### [What you have to do]
Decide whether each of these statements agrees with the article on the fire service's community heroism awards, answering yes or no and quoting the deciding words of the article: (a) The boat blaze took place in St George's Harbour on October 9. (b) Dana Lovell is the assistant chief fire officer. (c) The ceremony was the service's third annual community heroism awards.

### [Extracted text]
▼
Fire chief praises ‘people that possess ability to walk into uncertainty’
The selfless heroism of a fire crew who rushed to help save a mother and child from a sinking car was celebrated today alongside everyday citizens who battled a boat blaze next to a gas station.
“There are some amazing people in our community that possess the ability to walk into uncertainty and sacrifice themselves in the most dangerous circumstances,” acting chief fire officer Dana Lovell told the Bermuda Fire and Rescue Service’s second annual community heroism awards.
The members of fire crew three were applauded for helping to save a woman and child from a sinking car after it plunged overboard at Shark Hole on March 11 — a tragedy that claimed the life of a baby boy.
Bravery awards also went to gas station employees and the crew of a boat who faced a blazing vessel in St George’s Harbour on October 9.
Mr Lovell hailed them all as people with “a spirit that says, I will not give up”.
The ceremony came with accolades for dispatchers, whose vital work often went unseen, assistant chief fire officer Troy Furbert said.
Mr Furbert said firefighters’ “courageous acts expose them to extreme environments in the course of their duty”.
“What we can’t anticipate is the courageous actions of our citizens.”
▲
### [Raw data]
▼
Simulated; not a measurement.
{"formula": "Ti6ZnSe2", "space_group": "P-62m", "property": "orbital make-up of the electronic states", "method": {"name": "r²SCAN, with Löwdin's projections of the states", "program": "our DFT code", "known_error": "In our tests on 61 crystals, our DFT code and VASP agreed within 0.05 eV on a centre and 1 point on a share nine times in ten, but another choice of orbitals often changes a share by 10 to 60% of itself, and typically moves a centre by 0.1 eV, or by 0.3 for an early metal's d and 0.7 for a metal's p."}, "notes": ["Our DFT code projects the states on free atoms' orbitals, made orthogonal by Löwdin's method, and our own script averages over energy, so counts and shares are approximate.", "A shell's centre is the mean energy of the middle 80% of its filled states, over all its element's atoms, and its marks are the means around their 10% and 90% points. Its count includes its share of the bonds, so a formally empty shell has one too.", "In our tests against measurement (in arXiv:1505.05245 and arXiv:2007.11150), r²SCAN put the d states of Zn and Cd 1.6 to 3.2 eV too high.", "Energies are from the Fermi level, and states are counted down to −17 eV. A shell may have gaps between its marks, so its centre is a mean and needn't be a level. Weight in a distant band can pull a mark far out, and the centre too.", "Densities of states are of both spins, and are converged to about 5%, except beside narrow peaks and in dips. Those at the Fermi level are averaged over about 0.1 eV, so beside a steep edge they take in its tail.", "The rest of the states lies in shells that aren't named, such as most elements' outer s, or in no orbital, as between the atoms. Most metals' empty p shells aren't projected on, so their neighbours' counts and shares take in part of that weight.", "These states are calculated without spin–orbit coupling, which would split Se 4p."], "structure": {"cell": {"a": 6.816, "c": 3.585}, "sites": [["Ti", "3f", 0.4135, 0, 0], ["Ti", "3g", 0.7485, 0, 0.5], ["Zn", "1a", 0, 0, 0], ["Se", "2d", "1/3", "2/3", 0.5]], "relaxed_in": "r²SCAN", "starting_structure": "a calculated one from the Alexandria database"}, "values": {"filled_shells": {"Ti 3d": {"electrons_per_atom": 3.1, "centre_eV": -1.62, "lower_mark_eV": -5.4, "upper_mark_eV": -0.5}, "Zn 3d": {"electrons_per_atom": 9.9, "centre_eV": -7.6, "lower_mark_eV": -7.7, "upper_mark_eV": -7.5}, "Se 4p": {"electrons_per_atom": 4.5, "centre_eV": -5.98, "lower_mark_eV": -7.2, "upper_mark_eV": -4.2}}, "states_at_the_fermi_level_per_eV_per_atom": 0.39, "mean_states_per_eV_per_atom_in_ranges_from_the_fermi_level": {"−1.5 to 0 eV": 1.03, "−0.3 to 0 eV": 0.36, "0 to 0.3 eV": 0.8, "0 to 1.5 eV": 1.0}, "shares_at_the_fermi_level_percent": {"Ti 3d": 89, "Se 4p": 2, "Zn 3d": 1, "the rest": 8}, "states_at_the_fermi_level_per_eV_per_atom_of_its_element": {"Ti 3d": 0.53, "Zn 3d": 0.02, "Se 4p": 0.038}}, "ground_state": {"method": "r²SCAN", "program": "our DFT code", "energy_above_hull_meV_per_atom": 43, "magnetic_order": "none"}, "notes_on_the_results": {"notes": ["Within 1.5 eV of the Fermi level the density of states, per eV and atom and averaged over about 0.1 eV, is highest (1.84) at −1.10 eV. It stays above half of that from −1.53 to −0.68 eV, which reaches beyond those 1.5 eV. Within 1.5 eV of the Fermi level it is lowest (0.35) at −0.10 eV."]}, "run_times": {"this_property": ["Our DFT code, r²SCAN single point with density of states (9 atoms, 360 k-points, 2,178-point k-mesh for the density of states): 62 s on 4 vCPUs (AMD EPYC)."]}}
▲
### [Answer area]
(a) Yes: "a blazing vessel in St George’s Harbour on October 9".
(b) No: "acting chief fire officer Dana Lovell".
(c) No: "second annual community heroism awards".